Chameleons
Problem
On a certain island there are 12 green, 15 brown and 18 yellow chameleons. Whenever two chameleons of different colours meet they always change colour to the third colour (e.g. a brown and a yellow would both change to green when they met). This is the only time they change colour. Describe the shortest sequence of meetings in which all the chameleons change to green.
Now suppose there are 13 green, 15 brown and 17 yellow chameleons and they change colour in exactly the same circumstances. Is it possible now for all the chameleons eventually to be the same colour?
Student Solutions
The following solution was sent in by Ian Wasson (Form 3), Ballymena Academy and we have included a diagram sent by Kang Hong Joo of the Chinese High School, Singapore. Well done also Sarah Meredith, class 1M, Madras College.

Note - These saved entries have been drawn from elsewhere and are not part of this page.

First-principles data

Q: What does r2SCAN+rVV10 give for the ligand transfer F* + HCl → Cl* + HF, which hands Cl to a top Sc atom (originally bonded to 5 F) on ScF3(100) at its fivefold site (1.62 nm² cell)?
A: The zero-point correction to the reaction energy (from the separated reactants to the separated products) is 0.05 eV.

Q: What does r2SCAN+rVV10 give for a surface Si atom (bonded to 2 Si and Ge, and to O of the adsorbate; 2.5 Å below the adsorbate-free surface's top heavy atom) beside reacted O3 (split into 3 × O (on Si)) on OH/H-terminated Si$_{0.5}$Ge$_{0.5}$(100) (OH on Si and H on Ge of each dimer, alternating sides along the row) (coverage 0.82 per nm²) (remark: one random arrangement of the alloy; other products may be lower)?
A: The bond length Si-Si is 2.33 Å, the bond length Si-Ge is 2.36 Å and the bond length Si-O (to the adsorbate) is 1.63 Å.

Q: What does ωB97M-V/SMD//B3LYP-D4 with no outer waters give for the equilibrium in water between reactants [VO$_{2}$(OH)$_{2}$]⁻ + H$_{4}$SiO$_{4}$ and products [VO$_{2}$(H$_{3}$SiO$_{4}$)(OH)]⁻ + H$_{2}$O (ligand, in any protonation state: silicate) (remark: not checked against measurements, and ωB97M-V/SMD's mean absolute error on binding constants is 8.1 log units)?
A: The log10 of the equilibrium constant at 25 °C is 2.1 and the standard Gibbs energy of reaction at 25 °C is -11.8 kJ/mol.

Task: estimate the ωB97X-D3(BJ) result for the gas-phase TS for protolytic formation of Pt(HCOO)Cl(CO)2 from PtCl2(CO)2 and HCOOH with release of HCl (via the spin-singlet route).
Answer: magnitude of the imaginary frequency 62 cm-1 and total Hirshfeld charge on the first reactant's atoms -0.05 e

Q: What does r2SCAN ΔSCF on r2SCAN+rVV10 geometries give for a Ga atom (in C4H10Ga; bonded to 2 C, and to Si of the surface) of reacted GaEt3 (split into C4H10Ga (on Si) and C2H5 (on Si)) on bare Si(100), with buckled dimers (p(2×2)) (coverage 0.85 per nm²) (remark: its lab check passed, but had no case like this; its calibration, in a metal, may not carry over; other products may be lower)?
A: The core-level Ga 2p3/2 binding energy (from the vacuum level of the adsorbate-free surface, calibrated to one measured line) is 1121.85 eV.

Q: What does r2SCAN+rVV10 give for a B atom (in BH3; bonded to 3 H, and to 3 W of the surface) of reacted B2H6 (split into BH3 (on W), BH2 (on W) and H (on W)) on bare W(110) (coverage 0.88 per nm²) (remark: other products may be lower)?
A: The shortest bond length B-H is 1.20 Å, the longest bond length B-H is 1.43 Å, the shortest bond length B-W (to the surface) is 2.26 Å, the longest bond length B-W (to the surface) is 2.63 Å and the height above the adsorbate-free surface's top heavy atom is 1.7 Å.

Task: estimate the DLPNO-CCSD(T)/CBS//B3LYP-D4 plus ωB97M-V/SMD solvation result for OH⁻-mediated Si–N bond breaking in the Si(NH$_{2}$)$_{2}$F-NHSiH$_{3}$ cluster model of silicon nitride in water (1 further explicit water, etchant at 1 mol/L, associative path) (remark: this method missed its lab check; with so few waters the separated reactants lie too high, so the etchant seems too reactive; ωB97M-V's Si-N barriers are far below those from measured etch rates).
Answer: Gibbs energy barrier at 25 °C (largest rise from the reactants or any minimum reached first) 43.4 kJ/mol and log10 of the Eyring rate per bond in s⁻¹ (25 °C, 1 mol/L of etchant) 5.2

Q: What does HSE give for As-for-Se substitution in a freestanding 1T-phase PtSe$_{2}$ monolayer (remark: such sites, shapes and spins missed their lab check)?
A: The net spin moment (charge +1) is 0.0 μB, the distance from the As atom to its nearest neighbour, Pt (charge +1) is 2.38 Å, the Bader charge of the As atom (charge +1) is 0.55 e, the net spin moment (charge 0) is 1 μB, the distance from the As atom to its nearest neighbour, Pt (charge 0) is 2.43 Å and the Bader charge of the As atom (charge 0) is 0.43 e.

Q: What does transition-state theory with Eckart tunneling on r2SCAN-D4//ωB97X-D3(BJ) give for gas-phase ligand exchange between BBr$_{3}$ and Zn(C$_{2}$H$_{5}$)$_{2}$ to form BBr$_{2}$CH$_{2}$CH$_{3}$ and Zn(C$_{2}$H$_{5}$)Br (remark: not checked against measurements)?
A: The log10 of the rate constant in cm³ molecule⁻¹ s⁻¹ (100 °C, high-pressure limit) is -16.3, the log10 of the rate constant in cm³ molecule⁻¹ s⁻¹ (200 °C, high-pressure limit) is -16.2, the log10 of the rate constant in cm³ molecule⁻¹ s⁻¹ (300 °C, high-pressure limit) is -16.0 and the log10 of the rate constant in cm³ molecule⁻¹ s⁻¹ (400 °C, high-pressure limit) is -15.9.

Task: estimate the r2SCAN-D4//ωB97X-D3(BJ) result for the gas-phase ion-pair formation e⁻ + InMe(NEtMe) → InMe⁻ + NEtMe⁺ (rearranged) + e⁻ (remark: not checked against measurements).
Answer: thermochemical threshold energy at 0 K 6.13 eV

Task: estimate the LAK ΔSCF on r2SCAN geometries result for a Zn atom (neighbours O at 1.96, 1.97, 1.97 and 1.98 Å; nearest metal Zn at 2.72 Å) in amorphous multicomponent oxide with In, Ga and Zn cations in a mole ratio of 2:1:3 (defect-free, quenched sample 1) (remark: not checked against measurements; a learned potential made the glass).
Answer: core-level Zn 2p binding-energy shift (relative to its element's mean in the defect-free film) 0.12 eV

Task: estimate the PBEsol ΔSCF on r2SCAN+rVV10 geometries result for an N atom (bonded to 2 N, and to Hf of the surface) of intact adsorbed benzotriazole on OH-terminated amorphous HfO$_{2}$ (6.7 OH nm⁻²) (coverage 0.84 per nm²) (remark: not checked against measurements; one small patch, and a learned potential made the glass; less sure, as electrons probably drifted into a level that the hole pulls down).
Answer: core-level N 1s binding-energy shift (relative to N bonded to 2 N in gaseous benzotriazole) -0.65 eV

Task: estimate the optB88-vdW//rev-vdW-DF2 result for CoZn13 in C2/m (remark: not checked against measurements).
Answer: formation energy -0.05 eV/atom

Task: estimate the DFT-LDA result for polar orthorhombic (Pca21) HfO2 with Ca on 3.12% of the cation sites and compensating vacancies on 1.56% of the O sites ((111) film at +3% biaxial strain, one quasi-random Hf31CaO63 cell, uniform polarization reversal with the polar and spacer layers swapping roles) (remark: not checked against measurements; another path to the same state is lower).
Answer: switching barrier 84.9 meV per formula unit

Q: What does r2SCAN+rVV10 give for the reaction hexyne → C6H9* + H* (by C-H scission; hexyne = 3-hexyne) on bare (111) face of copper (0.88 nm² cell) (remark: this method missed its lab check on barriers)?
A: The activation barrier (from the adsorbed state) is 1.20 eV and the transition-state energy (relative to the separated reactants) is -0.71 eV.

Q: What does PBE0-D3(BJ) give for the gas-phase reaction SbH2(iPr) → SbH + C3H8?
A: The magnitude of the transition state's imaginary frequency is 1134 cm-1, the Sb-H distance in the transition state (breaking bond) is 1.745 Å, the Sb-C distance in the transition state (breaking bond) is 2.511 Å and the C-H distance in the transition state (forming bond) is 1.484 Å.

Task: estimate the ωB97M-V//ωB97X-D3(BJ) result for the gas-phase dissociative ionization e⁻ + AlMe(Me-amd) → AlMe⁺ + Me-amd + 2 e⁻ (Me-amd: N,N'-dimethylacetamidinato) (remark: not checked against measurements).
Answer: thermochemical threshold energy at 0 K 10.93 eV

Task: estimate the transition-state theory on optB88-vdW//r2SCAN+rVV10 result for the reaction O-H* + Mo(cht)(CO)3 → O-Mo(CO)3(cht·H)* (Mo(cht)(CO)3 = tricarbonyl(cycloheptatriene)molybdenum) on amorphous TiO$_{2}$ surface with an OH density of 4.1 nm⁻² (1.46 nm² cell, gas at 10 Pa) (remark: r2SCAN+rVV10 missed its lab check on sticking probabilities; one patch of a glass that a learned potential made; the product can fall back, so it assumes a further step that takes 1 s).
Answer: log10 of the net rate per site in s⁻¹, ignoring competing reactions (150 °C) -3.6, log10 of the net rate per site in s⁻¹, ignoring competing reactions (250 °C) -5.8, log10 of the net rate per site in s⁻¹, ignoring competing reactions (350 °C) -7.4 and log10 of the net rate per site in s⁻¹, ignoring competing reactions (450 °C) -8.4

Task: estimate the HSE result for the Li$_\text{Zn}$-Zn$_\text{Ga}$ complex in InGaZnO$_{4}$ in P2/m, No. 10 (with its cations ordered, in its lowest form at each charge) (remark: the supercell may bias an open shell's anisotropy; not checked against measurements).
Answer: slope of the formation energy with tensile biaxial strain in the (001) plane (charge +1, Fermi level at the valence band top) 21 meV/% and slope of the formation energy with tensile strain under uniaxial stress along [100] (charge +1, Fermi level at the valence band top) 5 meV/%

Task: estimate the HISS + transition-state theory with a kT/h prefactor result for a Si dangling bond (backed by three Si, a centre of the Pb family) near the interface of SiO$_{2}$ on a Si(001) substrate (0.9 Å into the Si from interface 1, total charge +1, reaction: Si-H + H in a bond of the channel → bare Si + H2) (remark: one path at one site in one model; the H2 is bound to the site; may include a change elsewhere in the stack; the same calculation in HSE06 missed its lab check).
Answer: log10 of the zero-point-corrected forward rate per second (at 125 °C) -5.1, log10 of the zero-point-corrected forward rate per second (at 400 °C) 2.5, log10 of the zero-point-corrected reverse rate per second (at 125 °C) 6.8 and log10 of the zero-point-corrected reverse rate per second (at 400 °C) 9.5

Task: estimate the detailed balance with unit sticking on r2SCAN+rVV10//rev-vdW-DF2 result for Al(CH$_{2}$CHCH$_{2}$)(CH$_{3}$)$_{2}$ adsorbed on the Al/Ni termination of NiAl(110) (remark: the same calculation in rev-vdW-DF2 missed its lab check on binding energies).
Answer: log10 of the desorption rate constant in s⁻¹ (200 °C) 1.8, log10 of the desorption rate constant in s⁻¹ (300 °C) 4.7 and log10 of the desorption rate constant in s⁻¹ (400 °C) 6.7

Task: estimate the ωB97X-D3(BJ) result for gaseous SOF⁻ (singlet, anion of: fluorooxosulfur).
Answer: S-O distance 1.520 Å, S-F distance 1.736 Å and F-S-O angle 106 degrees

Q: What does r2SCAN+rVV10//PBE0-D3(BJ) give for the gas-phase reaction Al(Me-amd)Cl2 → Al(Me-amd)Cl + Cl (Me-amd: N,N'-dimethylacetamidinate) (remark: not checked against measurements)?
A: The reaction enthalpy at 298 K is 510.2 kJ/mol.

Task: estimate the RPBE//rev-vdW-DF2 result for CH$_{3}$CC* dissociation to CH$_{2}$CC* + H* on Si-terminated RhSi(011), a MnP-type structure indexed with b < a < c.
Answer: activation barrier from the adsorbed reactant 1.93 eV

| (1) Initial state:- | 12 green |
| 15 brown | |
| 18 yellow |
To have all green you must first balance the yellow and brown. To do this you can lose one yellow and gain two brown by having a yellow meeting a green chameleon to produce two brown chameleons.
| Now you have:- | 11 green |
| 17 brown | |
| 17 yellow |
If each brown meets a yellow chameleon you will eventually end up with them all being green. Seventeen meetings will have occurred here plus the one which occurred early giving a total of eighteen meetings necessary to make all the chameleons green.
Original:
After 1st meeting:
After 18th meeting:
Note that after each meeting the numbers of all three colours have the same remainder when divided by 3. (Using the language of modulus (or clock) arithmetic they are said to be equivalent modulo 3.)

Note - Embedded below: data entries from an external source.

Calculated properties

Q: What does r²SCAN+rVV10 give for PdI3Cl (space group Cc)?
A: The ΔE_f is -0.22 eV per atom.

Task: estimate the PBE+U result for CsNiO2 (space group Cmce).
Answer: ΔE_f -1.07 eV per atom

Q: What does r2SCAN give for CsTi4Hg4 (space group Cmmm)?
A: The bulk modulus B_0 is 38 GPa.

Task: estimate the optB86b-vdW result for GeAs (space group R3m).
Answer: ΔE_f -0.01 eV per atom

Q: What does r2SCAN give for ordered BaW0.5Mo0.5O3 (space group Fm-3m)?
A: The net spin moment is 0.20 μB per atom.

Task: estimate the r2SCAN result for La3BN4 (space group Pnma).
Answer: net spin moment 0.00 μB per atom

Q: What does PBE give for NpPd2Cd3 (space group P6/mmm)?
A: The largest atomic magnetic moment is 4.04 μB, the spontaneous magnetization is 0.44 T, the absolute value of the spin polarization at E_F is 41 % and the energy by which FM order is favored over the best competing order is 28 meV per magnetic atom.

Task: estimate the HSE06 result for Bi4Th3O8S4 (space group I4/mmm).
Answer: calculated band-gap energy 1.30 eV

Task: estimate the r²SCANh result for anatase TiO2 (space group I41/amd).
Answer: calculated band-gap energy 3.40 eV
Experimentally, it has a band gap of 3.2 eV (anatase).

Q: What does r2SCAN give for AgAuIn6Bi2 (space group P4mm)?
A: The net spin moment is 0.00 μB per atom.

Task: estimate the r2SCAN result for LaMn2TaO6 (space group P42/n).
Answer: atomic volume 12.3 Å3/atom

Q: What does HSE06 give for Na2Al2O(BO3)2 (space group P312)?
A: The calculated band-gap energy is 6.12 eV.

Q: What does r2SCAN give for CsTlCd2Br6 (space group P1) (NM calculation)?
A: The ΔE_f is -1.25 eV per atom.

Q: What does diffusion Monte Carlo on cohesion (with LDA's fixed nodes, against r²SCAN+rVV10) give for KClF4 (space group I4/mcm)?
A: The DMC correction to E_coh is -0.28 eV per atom.

Q: What does r2SCAN give for Ti2ReIr (space group Fm-3m)?
A: The net spin moment is 0.00 μB per atom.

Task: estimate the r2SCAN result for NbNiGa (space group Cmcm).
Answer: volumetric mass density 8.80 g/cc, atomisation energy per atom 5.06 eV per atom and total DOS at the Fermi energy 0.635 per eV per atom

Task: estimate the r2SCAN result for NdRhSb (space group P-62m).
Answer: ΔE_f -1.02 eV per atom

Task: estimate the r2SCAN result for Ag2RaGeS4 (space group I-42m).
Answer: atomic volume 24.5 Å3/atom

Task: estimate the r2SCAN result for NaMnF3 (space group P1).
Answer: volumetric mass density 3.41 g/cc and atomisation energy per atom 4.30 eV per atom
In experiments on NaMnF3 (Pnma), the density is 3.492 g/cm³ (X-ray density).

Q: What does r²SCAN+U give for LiMo2O4 (space group P-1)?
A: The volumetric mass density is 5.83 g/cc and the decomposition energy (negative if stable) is 51 meV/atom.

Task: estimate the r2SCAN result for Lu6Ni9Zn14 (space group Fm-3m).
Answer: atomic volume 14.8 Å3/atom

Q: What does r2SCAN give for NaLiSi3O7 (space group Cc)?
A: The ΔE_f is -2.83 eV per atom.

Task: estimate the r2SCAN result for Sr2PtIrO5 (space group P4/mmm).
Answer: volumetric mass density 8.69 g/cc, decomposition energy (negative if stable) 180 meV/atom, atomisation energy per atom 5.09 eV per atom and total DOS at the Fermi energy 0.38 per eV per atom

Q: What does r²SCAN+rVV10 give for Sr2Zn2SnN4 (space group R-3m)?
A: The bulk modulus B_0 is 136 GPa.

(2) The second part was explained by a student from St Peters' College, Adelaide.
| Initial state:- | 13 green |
| 15 brown | |
| 17 yellow |
The only way to make all the chameleons the same colour is to have a difference between two numbers which is a multiple of three (i.e. 3, 6, 9, 12, 15, 18...) which means two numbers must have the same remainder when divided by three. With 13, 15, 17, the remainders are 1, 0, 2. No matter which two colours meet, the remainders will be 0, 2, 1. The next time two meet, the remainders will be 2, 0, 1. The next meeting, the remainders will be 1, 0, 2 and we are back to the beginning. They will always have different remainders so it is impossible for all to be the same colour because this can only happen when the numbers of two of the colours are reduced to zero, in which case they have the same remainder on division by 3.